Creation date: 05/12/2024 14:59 Updated: 11/12/2024 09:33 full load full load using multiple segments full load using multiple tasks multiple segments multiple tasks progress qlik qlik replicate save full load progress save progress of full load split tasks

Let's say I have an EmployeeDetails table with 1.2 billion records and loading the table into my target takes a very long time or there are issues which prevent me from loading this table all at once, forcing me to start the whole full load over again.

In this scenario, I want to load the table in segments, and save progress after each segment is complete, which in our scenario can't easily be accomplished in one task by doing one big full load. Below is a diagram of how I want to split my table. I want only the customers 1950 - 1975, loaded in 3 segments.
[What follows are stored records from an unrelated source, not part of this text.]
First-principles data

ZnMn3Fe8O16 (space group R3m)
functional: r2SCAN+U
gap slope with pressure: -20.2 meV/GPa
calculated gap slope with log volume: 3.55 eV
log moment slope with log volume: 0.14
hydrostatic bulk modulus: 175 GPa

Hf2ON2 (space group I4/mmm)
functional: r²SCAN
gap slope with pressure: 4.9 meV/GPa
calculated gap slope with log volume: -0.82 eV
calculated least direct gap slope with log volume: -0.94 eV
hydrostatic bulk modulus: 167 GPa

Cs3BeBr5 (space group I4/mcm)
functional: r2SCAN+rVV10
gap slope with pressure: 212 meV/GPa
calculated gap slope with log volume: -3.23 eV
calculated least direct gap slope with log volume: -3.05 eV
hydrostatic bulk modulus: 15.2 GPa

Ni5O4(AsO4)2 (space group C2)
functional: r2SCAN+U
gap slope with pressure: -0.3 meV/GPa
calculated gap slope with log volume: 0.03 eV
calculated least direct gap slope with log volume: -0.11 eV
log moment slope with log volume: 0.71
hydrostatic bulk modulus: 111 GPa

Pb6LaO7Cl (space group C2/m)
functional: r2SCAN+rVV10
gap slope with pressure: -42.0 meV/GPa
calculated gap slope with log volume: 1.14 eV
calculated least direct gap slope with log volume: 0.75 eV
hydrostatic bulk modulus: 27.2 GPa

Y2SnS4 (space group C2/m)
functional: r2SCAN+rVV10
gap slope with pressure: -85.9 meV/GPa
calculated gap slope with log volume: 4.39 eV
calculated least direct gap slope with log volume: 4.68 eV
hydrostatic bulk modulus: 51.1 GPa

thallium fluorosilicate (space group Fm-3m)
functional: r²SCAN
gap slope with pressure: -55.4 meV/GPa
calculated gap slope with log volume: 1.42 eV
calculated least direct gap slope with log volume: 1.42 eV
hydrostatic bulk modulus: 25.7 GPa

Zn2HfF8 (space group C2/m)
functional: r²SCAN
gap slope with pressure: 32.1 meV/GPa
calculated gap slope with log volume: -2.16 eV
calculated least direct gap slope with log volume: -1.46 eV
hydrostatic bulk modulus: 67.5 GPa

LiAuI4 (space group P21/c)
functional: r2SCAN+rVV10
gap slope with pressure: -97.5 meV/GPa
calculated gap slope with log volume: 1.66 eV
calculated least direct gap slope with log volume: 1.20 eV
hydrostatic bulk modulus: 17.0 GPa

disodium sulfite (space group P-3)
functional: r²SCAN
gap slope with pressure: 12.4 meV/GPa
calculated gap slope with log volume: -0.56 eV
calculated least direct gap slope with log volume: -1.14 eV
hydrostatic bulk modulus: 45.2 GPa

K2Ti(OH)6 (space group R-3)
functional: r2SCAN+rVV10
gap slope with pressure: 9.5 meV/GPa
calculated gap slope with log volume: -0.25 eV
calculated least direct gap slope with log volume: -0.11 eV
hydrostatic bulk modulus: 26.9 GPa

ferroelectric lithium metatantalate
functional: r²SCAN
gap slope with pressure: 22.3 meV/GPa
calculated gap slope with log volume: -2.96 eV
calculated least direct gap slope with log volume: -3.24 eV
hydrostatic bulk modulus: 133 GPa
experiment: bulk modulus = 126.36 GPa (trigonal, 298 K, Hill average of measured adiabatic single-crystal elastic constants)

NaNbO(SeO3)2 (space group Cmc21)
functional: r2SCAN+rVV10
gap slope with pressure: -50.7 meV/GPa
calculated gap slope with log volume: 1.88 eV
calculated least direct gap slope with log volume: 1.69 eV
hydrostatic bulk modulus: 37.1 GPa

BaLaMnN4 (space group P21/m)
functional: r²SCAN
gap slope with pressure: 19.8 meV/GPa
calculated gap slope with log volume: -1.34 eV
calculated least direct gap slope with log volume: -1.64 eV
hydrostatic bulk modulus: 67.4 GPa

Ba2ZrSe4 (space group I4/mmm)
functional: r2SCAN+rVV10
gap slope with pressure: -24.2 meV/GPa
calculated gap slope with log volume: 1.29 eV
calculated least direct gap slope with log volume: 2.27 eV
hydrostatic bulk modulus: 53.2 GPa

BaSrBi2O6 (space group P21)
functional: r²SCAN
gap slope with pressure: -1.4 meV/GPa
calculated gap slope with log volume: 0.16 eV
calculated least direct gap slope with log volume: -0.21 eV
hydrostatic bulk modulus: 113 GPa

CdZn4Te5 (space group P3m1)
functional: r2SCAN+rVV10
gap slope with pressure: 65.6 meV/GPa
calculated gap slope with log volume: -3.23 eV
calculated least direct gap slope with log volume: -3.23 eV
hydrostatic bulk modulus: 49.3 GPa

cubic Cr3B7O13Br
functional: r2SCAN+U
gap slope with pressure: 16.8 meV/GPa
calculated gap slope with log volume: -2.84 eV
calculated least direct gap slope with log volume: -3.00 eV
log moment slope with log volume: 0.10
hydrostatic bulk modulus: 169 GPa

C14H12S6 (space group C2/c)
functional: r2SCAN+rVV10
gap slope with pressure: -107 meV/GPa
calculated gap slope with log volume: 1.24 eV
calculated least direct gap slope with log volume: 1.24 eV
hydrostatic bulk modulus: 11.6 GPa

inverse spinel copper(II) gallate (space group Imma)
functional: r²SCAN
gap slope with pressure: -8.0 meV/GPa
calculated gap slope with log volume: 1.59 eV
calculated least direct gap slope with log volume: 1.41 eV
log moment slope with log volume: 0.07
hydrostatic bulk modulus: 197 GPa

Y2MgVO6 (space group P21/c)
functional: r2SCAN+U
gap slope with pressure: -2.2 meV/GPa
calculated gap slope with log volume: 0.39 eV
calculated least direct gap slope with log volume: 0.29 eV
log moment slope with log volume: 0.40
hydrostatic bulk modulus: 180 GPa

barium fluorogermanate (space group R-3)
functional: r²SCAN
gap slope with pressure: 131 meV/GPa
calculated gap slope with log volume: -5.73 eV
calculated least direct gap slope with log volume: -5.73 eV
hydrostatic bulk modulus: 43.8 GPa

La3AlCrS7 (space group P21)
functional: r²SCAN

To accomplish this, I will split the table into 3 tasks for a full load, followed up by one task that captures changes on this table. The architecture of this setup is as follows:

One CDC only task - This will capture all the changes.
Multiple Full Load only tasks - These will only do the full load. They will split the table using filters.

Here are the steps:

1. Create your full load tasks according to your number of segments. I have three segments so I've created a task for each segment as shown in the image above, named accordingly, "EE_FL_Task_TaskNumber".
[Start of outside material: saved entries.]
| Formula | Symmetry | Case | Functional | Remark | Result |
|---|---|---|---|---|---|
| Nb5Si3 | Fmmm | As substituting for Si (9-fold site), 1 in 12 | LDA | - | density of states within about 0.4 eV of the Fermi level 0.469 states/eV per atom |
| Ti<sub>2</sub>Pt<sub>3</sub>Pd<sub>3</sub> | P6<sub>3</sub>/mmc, hexagonal | neutral Ti antisite on the Pd site (Ti<sub>Pd</sub>), 48-atom supercell | vdW-DF2 | - | density of states within about 0.4 eV of the Fermi level 0.557 states/eV per atom |
| Ba<sub>2</sub>Pt<sub>8</sub>As | Cm, monoclinic | neutral As antisite on the Pt site (As<sub>Pt</sub>) (next to 1 As), 33-atom supercell | HSE06 | - | density of states within about 0.4 eV of the Fermi level 0.402 states/eV per atom |
| GeSi13C2 | Cm | - | GFN1-xTB (tight binding) | - | density of states within about 0.4 eV of the Fermi level 0.187 states/eV per atom |
| Ti5Ge3 | Fmmm | neutral H interstitial, 32-atom cell | vdW-DF-C09 | - | density of states within about 0.4 eV of the Fermi level 1.002 states/eV per atom |
| TiNbPdZn | P4mm, tetragonal | neutral Zn antisite on the Nb site (Zn<sub>Nb</sub>), 32-atom supercell | HSE06 | - | density of states within about 0.4 eV of the Fermi level 0.487 states/eV per atom |
| TaCu<sub>2</sub>Zn<sub>3</sub> | P4/mmm, tetragonal | neutral Zn antisite on the Ta site (Zn<sub>Ta</sub>), 24-atom supercell | r2SCAN | - | density of states within about 0.4 eV of the Fermi level 0.332 states/eV per atom |
| Ga<sub>3</sub>Al<sub>2</sub>N<sub>2</sub>SbP<sub>2</sub> | Cm, monoclinic | - | LDA | - | density of states within about 0.4 eV of the Fermi level 0.103 states/eV per atom |
| MgYAgCu | F-43m | neutral Mg vacancy, 32-atom cell | PBEsol | - | density of states within about 0.4 eV of the Fermi level 0.650 states/eV per atom |
| PdIn | C2/m, monoclinic | - | r²SCAN+rVV10 | - | density of states within about 0.4 eV of the Fermi level 0.347 states/eV per atom |
| Nb<sub>2</sub>W<sub>2</sub>S<sub>5</sub>Te<sub>3</sub> | Cm, monoclinic | P incorporated on the S sublattice (P<sub>S</sub>) (site 2 of 5), 1/10 substitution | LDA | doubtful: the cells may differ in a second way, such as a distortion that only some of them made, so their differences needn't come from the stated change | density of states within about 0.4 eV of the Fermi level 0.487 states/eV per atom |
| Y<sub>3</sub>Fe<sub>4</sub>Si<sub>4</sub> | I-43m, cubic | neutral Xe in an interstitial position (Xe<sub>i</sub>), 33-atom supercell | MS-PBEl | - | density of states within about 0.4 eV of the Fermi level 0.631 states/eV per atom |
| HfTi4C2N3 | R3m | Sn substituting for Ti (site 3 of 4), 1 in 16 | r²SCAN+SOC | - | density of states within about 0.4 eV of the Fermi level 0.325 states/eV per atom |
| L12 PdCu3 | Pm-3m | Au substituting for Cu, 16.7% Au | HSE06 | - | density of states within about 0.4 eV of the Fermi level 0.211 states/eV per atom |
| V5Se2S2 | C2/m | - | MS-PBEl | - | density of states within about 0.4 eV of the Fermi level 0.633 states/eV per atom |
| SnPtSe<sub>4</sub> | P-3m1, trigonal | neutral missing Sn atom (v<sub>Sn</sub>), 24-atom supercell | r²SCAN+rVV10 | - | density of states within about 0.4 eV of the Fermi level 0.260 states/eV per atom |
| HfNi<sub>2</sub>As<sub>2</sub> | P-3m1, trigonal | neutral missing Hf atom (v<sub>Hf</sub>), 30-atom supercell | AM05 | - | density of states within about 0.4 eV of the Fermi level 0.624 states/eV per atom |
| Zr<sub>3</sub>SnTe<sub>8</sub> | P6<sub>3</sub>mc, hexagonal | neutral Ar in an interstitial position (Ar<sub>i</sub>), 24-atom supercell | PBEsol | - | density of states within about 0.4 eV of the Fermi level 0.441 states/eV per atom |
| ordered ScP<sub>0.5</sub>As<sub>0.5</sub> | P4/mmm, tetragonal | - | HSE06 | - | density of states within about 0.4 eV of the Fermi level 0.075 states/eV per atom |
| ZnGa<sub>3</sub>Al<sub>12</sub> | P4/mmm, tetragonal | In incorporated on the Al sublattice (In<sub>Al</sub>) (site 3 of 5), 1/24 substitution | PBEsol | - | density of states within about 0.4 eV of the Fermi level 0.371 states/eV per atom |
| W<sub>4</sub>Mn<sub>3</sub>Cr<sub>5</sub>Ge<sub>2</sub>Si<sub>2</sub> | Fmm2, orthorhombic | - | LDA | - | density of states within about 0.4 eV of the Fermi level 1.039 states/eV per atom; spin polarisation near the Fermi level -10.33 %; largest spin moment on one atom 0.905 μB |
| Fe3Al | Fm-3m | Pt substituting for Fe (next to 4 Al and 4 Fe), 4.17% Pt | rVV10 | - | density of states within about 0.4 eV of the Fermi level 0.961 states/eV per atom; spin polarisation near the Fermi level -23.46 %; net spin moment of the cell 45.42 μB; largest spin moment on one atom 2.443 μB |
| Sr2NiSi3 | Pmm2 | neutral Si vacancy (next to 2 Ni and 1 Si), 24-atom cell | AM05 | - | density of states within about 0.4 eV of the Fermi level 0.436 states/eV per atom |
| BaMg<sub>8</sub>Al<sub>4</sub> | I4/mmm, tetragonal | Cd incorporated on the Mg sublattice (Cd<sub>Mg</sub>) (10-fold site), 1/32 substitution | r2SCAN | - | density of states within about 0.4 eV of the Fermi level 0.360 states/eV per atom |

2. Next, disable Apply Changes on each of the full load tasks.

3. For each of your full load tasks, set these Full Load settings accordingly:

Task 1 should be set to "DROP and CREATE table". This is so that if any issues occur, Task 1 can be used to recreate the table and start over.

Each subsequent full load task after Task 1 should be set to "Do nothing". This is so that the table created by Task 1 is not deleted by the subsequent full load tasks.
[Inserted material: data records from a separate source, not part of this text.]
GGA-PBEsol run on orthorhombic Ta₂O₅ (space group No. 65), V_O (q = 0) defect (site 1 of 3), 28-atom supercell finished: average displacement of first-nearest-neighbor atoms away from the defect site = 0.056 Å, largest displacement magnitude among host-lattice atoms = 0.221 Å
GGA-PBE run on tetragonal LuSiGeNbO₈ (space group No. 119) finished: ΔH_f = -2.57 eV per atom
r²SCAN run on CuAu-ordered AgInSe₂ finished: B_0 = 52 GPa [expt.: AgInSe2 (chalcopyrite, I-42d): bulk modulus 42 GPa]
MACE-MPA-0 (machine-learned potential) run on monoclinic Pb₃ZrHf₂O₉ (space group No. 8) finished: mean atomic volume = 14.9 A^3/atom
LDA run on nevskite (BiSe), V_Bi (q = 0) defect (site 3 of 3), supercell size: 36 atoms, chemical potential limit: Bi-rich (remark: doubtful: it includes the strain energy of another functional's geometry) finished: formation energy E_f = 2.45 eV
GGA-PBE run on monoclinic Cd₂Hg₃Se₂Te₃ (space group No. 8) finished: calculated energy gap between occupied and unoccupied states = 0.000 eV
r²SCAN run on orthorhombic CdHgTe₂ (1 1 0) surface (space group No. 26), slab thickness = 8.0 Å finished: average nearest-neighbor distance = 2.770 Å, slab thickness between the outermost nuclei = 5.897 Å, minimum distance between any two atoms = 2.720 Å
r2SCAN+SOC run on alpha-ThSi2-type LaSi₂ (space group No. 141), Ga_Si defect, 1/20 substitution finished: electronic density of states near the Fermi level (within about 0.4 eV) = 0.427 states/eV per atom
r²SCAN run on rhombohedral YIn₂AlO₆ (space group No. 146), In_Y (q = 0) defect, 40-atom supercell finished: calculated widest DOS gap near the Fermi level E_F = 2.958 eV, calculated energy gap between occupied and unoccupied states = 2.958 eV
GGA-PBEsol run on hcp In (0001) surface, slab thickness = 7.9 Å (remark: doubtful) finished: WF = 4.07 eV [expt.: In (tetragonal, In type, I4/mmm): work function 4.08 eV]
r²SCAN run on tetragonal Ba₃Hf₂SnO₉ (space group No. 123), Sr_Ba defect (site 2 of 2), 1/6 substitution finished: calculated widest DOS gap near the Fermi level E_F = 3.457 eV, calculated energy gap between occupied and unoccupied states = 3.457 eV
GGA-PBE run on monoclinic WP₂ (1 0 0) surface, slab thickness = 3.7 Å finished: WF = 4.82 eV
SevenNet-l3i5 (machine-learned potential) run on Ca4CTeI2 (space group C2/m) finished: mean atomic volume = 30.4 A^3/atom
rev-vdW-DF2 run on rhombohedral Ca₂SeTe (112̄0) surface (space group No. 160), slab thickness = 9.5 Å finished: electron affinity = 3.09 eV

4. Set your filters on each task. We will filter each task with records according to these segments. Our advice is to filter using a column that is not updated. We are using a date column to filter.

You can choose to use a Full Load Passthru filter which can be relatively more performant than a regular table filter as it filters the records on the source rather than pulling them into Replicate then filtering. Alternatively, you can opt to use regular table filters. Below is an example of what our regular filter looks like. This can be achieved by going to the Table Settings -> Filter.

If you require assistance with this step please don't hesitate to reach out to us at helpdesk@ibt.com.au

5. Once you've set the full load task settings correctly, ensure that your tables have either a primary key or a mix of columns with keys defined on them for uniqueness. This is essential for the CDC aspect of this whole setup. In my case, I had no PK column so I set keys on three columns to ensure uniqueness. I made sure to also add these keys in each and every full load task so that they are all consistent.

6. Run your full load tasks. Start from Task 1 and go up sequentially ensuring you only run one full load at a time.

Pro tip: After each full load segment completes, you can compare the row count of the segments on the source and the segments on target to ensure that the correct number of records are being replicated. The row count may differ slightly between the source and target if the source table is live.

7. Create a new task for capturing changes, and ensure that Full Load Processing is OFF.

8. Next, set these Error Handling settings which will prevent duplicates from occurring. This is because we will need to start the task from a timestamp to capture all the changes since the first full load task was started. This means that some changes will be replayed thus there is a potential for duplicates if these settings are not set and there are no keys defined on the table for uniqueness.

9. Ensure that the table key columns in this CDC task are consistent with all your full load tasks.

10. Once you have done this, go to Advanced Run Options and start the task a bit earlier than the time at which full load Task 1 was started. You can choose to go 5 minutes, 30 minutes, or one hour before the time that Task 1 started to avoid missing any changes. This depends on how active your table is and whether there are long running transactions. The error handling settings and keys we enabled above should prevent any duplicates from being applied to the table.

Note: It is highly recommended that you test this first. Try inserting duplicates at the source. Try replaying changes and seeing if duplicates go through to the target.

To find the correct timestamp at which to start your CDC task, you can check the logs of the first full load task (Task 1) for the first instance of the line "Start loading table", as shown in this image below.

You will see there is a hexadecimal encoded timestamp. Convert it to decimal. (See below)

Then convert it again to a timestamp using an epoch converter. (See below)

To reiterate, from this timestamp, you'd want to go back and start the CDC task AT MINIMUM 5 minutes before this or 30 minutes or more to be extra safe. This is to ensure that absolutely no long running transactions on the source tables are missed, resulting in missing data.

If your table is very active you will see changes and latency as the task is now going back through all the changes that occurred during when the full loads were taking place. However as the changes are applied, you should see latency go back down.